UK Oil & Gas plc is investigating international oil and gas projects and renewable schemes at home, the company’s annual accounts said today.
The company, which said it has now produced more than 162,000 barrels of oil from Horse Hill in Surrey, is looking at the feasibility of turning part of the site into a geothermal and solar hub.
The scheme aimed to generate and supply more than 200,000 Mwh per year of continuous baseload, mainly as heat energy, UKOG said. It predicted:
“This hub could potentially supply heat energy to a defined significant industrial end-user in the area.”
UKOG also said it was reviewing overseas hydrocarbon projects. Chief executive, Stephen Sanderson, said:
“we have completed the evaluation of potentially lucrative proven oil and gas field opportunities elsewhere in the world, including in the United States, where access to such opportunities has arisen from within the Directors’ extensive business network.
“Should negotiations be successful, there is the realistic prospect of adding significantly to both our reserves and cash flow base in the coming year.”
UKOG is already working in Turkey in the Basur oilfield. It said it was looking for additional projects in the country and had reviewed a further new opportunity to the southeast of the Resan licence.
Stephen Sanderson said the company was “actively evaluating” two sites, in southern England and the north east, for hydrogen generation and storage. This would, he said, “take advantage of the national transition from natural gas to hydrogen for industrial and domestic power and heating demands”.
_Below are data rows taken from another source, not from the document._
Calculated properties

Compound; Symmetry; Functional; Result
Au3 Ca2 Sr2; R-3m, no. 166; r2SCAN; formation energy per atom -0.7 eV/atom
YSiO2N; Cmcm; r2SCAN; E(VB) − E(VB−1) 0.22 eV
P2 S8 Zn3; P-3m1, no. 164; r2SCAN; CBM effective mass 1.00 m₀
Bi5MnFe4O15; P1; r²SCAN+U; computed E_g^SOC 1.44 eV
Mg3Ag4Ga2; C2/m; r2SCAN; "unscreened Drude ħω_p 5.72 eV; smallest eigenvalue of the unscreened plasma frequency tensor 5.23 eV; position of the lowest plasmon resonance 10.13 eV; −ε′/ε″ (633 nm) 0.40; solar absorptance of an opaque sample 28 %; light transmittance τ_v of a 10 nm layer 15 %"
Ba2 Co2 O6 Pa1; R-3m, no. 166; HSE06; largest sphere-integrated Co moment magnitude 2.17 Bohr magnetons
Ni7 Ti1; Fm-3m, no. 225; r2SCAN; Ti magnetic moment -0.14 Bohr magnetons
Sr3Ta2O8; C2/c; r2SCAN; single-crystal elastic constant C46 3.3 GPa
Ga3 Na3 O8 V1; C2/m, no. 12; r²SCAN+U; "hole effective mass along a 9.4 m₀; m_h* (∥ b) 18 m₀"
ScHfGe2; Amm2; r2SCAN; "ε_2^inter(0.5 eV) 29; ε_2^inter(0.75 eV) 25; ε_2^inter(1 eV) 22; ε_2^inter(1.25 eV) 24; ε_2^inter(1.5 eV) 23; ε_2^inter(2 eV) 19"
Am1 La1 Li1 O6 Sb1; P-1, no. 2; r2SCAN; V/N 13 Å^3/atom
AlCl3 (aluminum trichloride); C2/m, no. 12; r²SCAN+rVV10 shifted to the HSE06 gap; "E_onset (direct absorption, α = 1/μm) 7.04 eV; computed onset–gap separation (E_onset − E_gap) 0.45 eV; E_onset (direct absorption, α = 10/μm) 7.34 eV; 589 nm absorption coefficient due to k-conserving transitions 0.00 per μm; ideal PCE at 0.5 μm absorber thickness (direct transitions only) 0.0 %"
Calculated properties

Formula  Symmetry  Case  Functional  Remark  Highest phonon wavenumber at q = 0 (without LO–TO splitting) [cm⁻¹]
Cu2ZnSnS2Te2  Fmm2  P = 8 GPa  LDA  without LO-TO splitting  355
rock salt indium monotelluride  -  (111)-plane biaxial strain: -1.2%  r²SCAN  without LO-TO splitting  86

“The Company hopes to bring at least one new oil and gas opportunity and one or more geothermal-hub and hydrogen-hub projects to fruition in the coming year.”
Hybrid energy sites would focus on subsurface gas and/or hydrogen storage, the company said.
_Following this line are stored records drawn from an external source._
{"formula": "aqueous-phase attack of the H2F3⁻ ion that cleaves the Si–N bond of SiF3-NHSiH3 (a cluster representing silicon nitride)", "case": "explicit solvation by 3 further H2O, 1 mol dm⁻³ etchant, by an associative mechanism", "xc": "ωB97M-V/SMD//B3LYP-D4", "remark": "this method missed its lab check", "Gibbs energy of the third reaction intermediate (adduct) minus the summed Gibbs energies of the individual reactants at 25 °C [kJ mol⁻¹]": -65.1, "ΔG‡ of TS4 (H transfer) measured from the separated reactants at 25 °C [kJ mol⁻¹]": -47.1, "relative Gibbs energy of intermediate 4 (adduct, 25 °C, separated reactants taken as zero) [kJ mol⁻¹]": -53.9, "G(TS5, Si–N cleavage) − G(separated reactants) at 25 °C [kJ mol⁻¹]": -27.0, "ΔG of the product complex vs. separated reactants (25 °C) [kJ mol⁻¹]": -61.5}
{"formula": "HF-mediated Si–O cleavage of SiF3-OGe(OH)3 in water (cluster model for the oxide of SiGe)", "case": "explicit solvation by 3 further H2O, 1 mol dm⁻³ etchant, by an associative mechanism", "xc": "ωB97M-V/SMD//B3LYP-D4", "remark": "this method missed its lab check", "Gibbs energy of the third reaction intermediate (adduct) minus the summed Gibbs energies of the individual reactants at 25 °C [kJ mol⁻¹]": -4.8, "relative Gibbs energy of intermediate 4 (adduct, 25 °C, separated reactants taken as zero) [kJ mol⁻¹]": 14.8, "G(TS5, Si–O cleavage) − G(separated reactants) at 25 °C [kJ mol⁻¹]": 20.0, "ΔG of the product complex vs. separated reactants (25 °C) [kJ mol⁻¹]": 2.0}
{"formula": "the aqueous cleavage of the Si-N bond of Si(NH2)3-N(CH3)SiH3 (a cluster model of SiCN) by H3PO4", "case": "3 further explicit waters, etchant at 1 mol/L, associative path", "xc": "r2SCAN-D4/SMD//B3LYP-D4", "remark": "this method missed its lab check", "Gibbs energy of the third reaction intermediate (adduct) minus the summed Gibbs energies of the individual reactants at 25 °C [kJ mol⁻¹]": -61.3, "ΔG(isolated reactants → Si–N cleavage TS4) at 25 °C [kJ mol⁻¹]": -41.8, "ΔG of the product complex vs. separated reactants (25 °C) [kJ mol⁻¹]": -67.5}
{"formula": "Si-O bond-breaking step in wet etching of SiO2 (modeled by the SiF3-OSi(OSiH3)3 cluster) by liquid water", "case": "associative mechanism, in pure water, 3 extra water molecules treated explicitly", "xc": "ωB97M-V/SMD//B3LYP-D4", "remark": "this method missed its lab check", "Gibbs energy of the third reaction intermediate (adduct) minus the summed Gibbs energies of the individual reactants at 25 °C [kJ mol⁻¹]": 16.0, "ΔG(isolated reactants → Si–O cleavage TS4) at 25 °C [kJ mol⁻¹]": 28.6, "ΔG of the product complex vs. separated reactants (25 °C) [kJ mol⁻¹]": 25.2}
{"formula": "aqueous cleavage of the Si-O bond of Si(OH)2-O in the ring Si(OH)2O(SiH2O)4 (a cluster model of SiO2) by HF with H3O⁺", "case": "associative route in 1 M pre-associated etchant with 3 extra explicit solvent waters", "xc": "ωB97M-V/C-PCM//B3LYP-D4", "remark": "this method missed its lab check", "Gibbs energy of the third reaction intermediate (adduct) minus the summed Gibbs energies of the individual reactants at 25 °C [kJ mol⁻¹]": 34.9, "ΔG(isolated reactants → Si–O cleavage TS4) at 25 °C [kJ mol⁻¹]": 54.6, "ΔG of the product complex vs. separated reactants (25 °C) [kJ mol⁻¹]": 10.2}
{"formula": "Si–Si bond scission by HF2⁻ in water for the silicon model cluster SiHF2–SiH3", "case": "explicit solvation by 3 further H2O, 1 mol dm⁻³ etchant, by an associative mechanism", "xc": "ωB97M-V/C-PCM//B3LYP-D4", "remark": "this method missed its lab check", "Gibbs energy at 25 °C of the third reaction intermediate (bond broken, new group bonded to the center) minus that of the separated reactants [kJ mol⁻¹]": 31.0, "ΔG of the product complex vs. separated reactants (25 °C) [kJ mol⁻¹]": -144.1}
{"formula": "Si–N bond cleavage by HF together with H3O⁺ in the silicon nitride cluster model Si(NH2)F2-N(SiH3)2 in aqueous solution", "case": "associative route in 1 M pre-associated etchant with 3 extra explicit solvent waters", "xc": "ωB97M-V/SMD//B3LYP-D4", "remark": "this method missed its lab check", "Gibbs energy of the third reaction intermediate (adduct) minus the summed Gibbs energies of the individual reactants at 25 °C [kJ mol⁻¹]": -87.2, "ΔG‡ of TS4 (H transfer) measured from the separated reactants at 25 °C [kJ mol⁻¹]": -68.2, "relative Gibbs energy of intermediate 4 (adduct, 25 °C, separated reactants taken as zero) [kJ mol⁻¹]": -77.8, "G(TS5, Si–N cleavage) − G(separated reactants) at 25 °C [kJ mol⁻¹]": -53.3, "ΔG of the product complex vs. separated reactants (25 °C) [kJ mol⁻¹]": -78.8}
{"formula": "the aqueous cleavage of the Si-N bond of Si(NHSiH3)F2-NHSiH3 (a cluster model of silicon nitride) by HF2⁻", "case": "3 further explicit waters, etchant at 1 mol/L, associative path", "xc": "ωB97M-V/SMD//B3LYP-D4", "remark": "this method missed its lab check", "Gibbs energy of the third reaction intermediate (adduct) minus the summed Gibbs energies of the individual reactants at 25 °C [kJ mol⁻¹]": -34.1, "relative Gibbs energy of intermediate 4 (adduct, 25 °C, separated reactants taken as zero) [kJ mol⁻¹]": -36.9, "ΔG(isolated reactants → Si–N cleavage TS4) at 25 °C [kJ mol⁻¹]": -25.5, "ΔG of the product complex vs. separated reactants (25 °C) [kJ mol⁻¹]": -71.0}
{"formula": "aqueous cleavage of the Si-N bond of SiH2(NH2)-NHSiH3 (a cluster model of hydrogen-rich nitride or polysilazane) by F⁻", "case": "explicit solvation by 3 further H2O, 1 mol dm⁻³ etchant, by an associative mechanism", "xc": "PBE0-D3(BJ)/SMD//B3LYP-D4", "remark": "this method missed its lab check", "Gibbs energy of the third reaction intermediate (adduct) minus the summed Gibbs energies of the individual reactants at 25 °C [kJ mol⁻¹]": 32.5, "ΔG‡ of TS4 (H transfer) measured from the separated reactants at 25 °C [kJ mol⁻¹]": 47.7, "relative Gibbs energy of intermediate 4 (adduct, 25 °C, separated reactants taken as zero) [kJ mol⁻¹]": 43.1, "G(TS5, Si–N cleavage) − G(separated reactants) at 25 °C [kJ mol⁻¹]": 45.6, "ΔG of the product complex vs. separated reactants (25 °C) [kJ mol⁻¹]": -0.9}
{"formula": "aqueous Ti(OH)3-OTi(OH)3 + HF2⁻ reaction (Ti–O cleavage, TiO2 cluster model)", "case": "microsolvated by 3 extra waters, 1 mol/L etchant, metal binds the entering ligand first", "xc": "PBE0-D3(BJ)/SMD//B3LYP-D4", "remark": "this method missed its lab check; includes the metal's uptake of water; the metal may hold too few waters; forms with a further bridge, which can be much lower, were left out", "ΔG(separated reactants → Int3, 25 °C) with the bond unbroken and a new metal-bound group other than H₂O [kJ mol⁻¹]": -21.1, "ΔG(isolated reactants → Ti–O cleavage TS4) at 25 °C [kJ mol⁻¹]": -1.1, "ΔG of the product complex vs. separated reactants (25 °C) [kJ mol⁻¹]": -22.9}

The sites would test UKOG’s hydrogen battery concept to provide peak-shaver power generation and green hydrogen generation from geothermal and other renewable sources, he said.
(Peak shaving is about levelling out peaks in electricity use for all consumers. During high demand, energy produces will reduce the amount of power consumption at small increments to avoid peak loads).
UKOG said it had raised £7.7m between October 2020 and July 2021 to fund drilling and seismic survey costs in Turkey. Raising funds from equity remained a necessary part of UKOG’s strategy, the company said.
- UKOG also announced it had decided not to appeal against refusal of planning permission for oil exploration at Arreton on the Isle of Wight. DrillOrDrop report
UKOG’s revenue from oil sales were up in the year to September 2021 and losses were down sharply.
Revenue from oil sales: £1.56m (2020: £0.91m)
Oil sale volume: 36,664 barrels from Horse Hill and Horndean at average price of £43 per barrel
Depletion, depreciation and amortisation costs: £0.69m (2020 £1.37m)
Costs of sales: £1.07m (2020 £1.17m)
Gross loss for year: £0.19m (2020 £1.63m)
Admin expenses: £2.10m (2020 £1.76m)
Operating loss: £3.81m (2020 £14.1m)
Finance costs: £0.89mm (2020 £0.29m) – unwinding of discounts of decommissioning provisions
Retained loss for the year: £4.89m (2020 £20.94m)
Non-current assets: £37.68m (2020 £37.78m)
Cash and cash equivalents: £4.73m (2020 £1.63m)
Current assets: £5.36m (2020 £2.38mm)
Net assets: £37.50m (2020 34.01m)
Production: 140 barrels of oil per day (2020 128 bopd)
Operating costs: £29/barrel (2020 £28/barrel
Payments to Stephen Sanderson: £287,000 (2020 £301,000)
Total directors’ salary: £468,000 (2020 £515,000)
Loss before tax: £4.84m (2020 £20.93m)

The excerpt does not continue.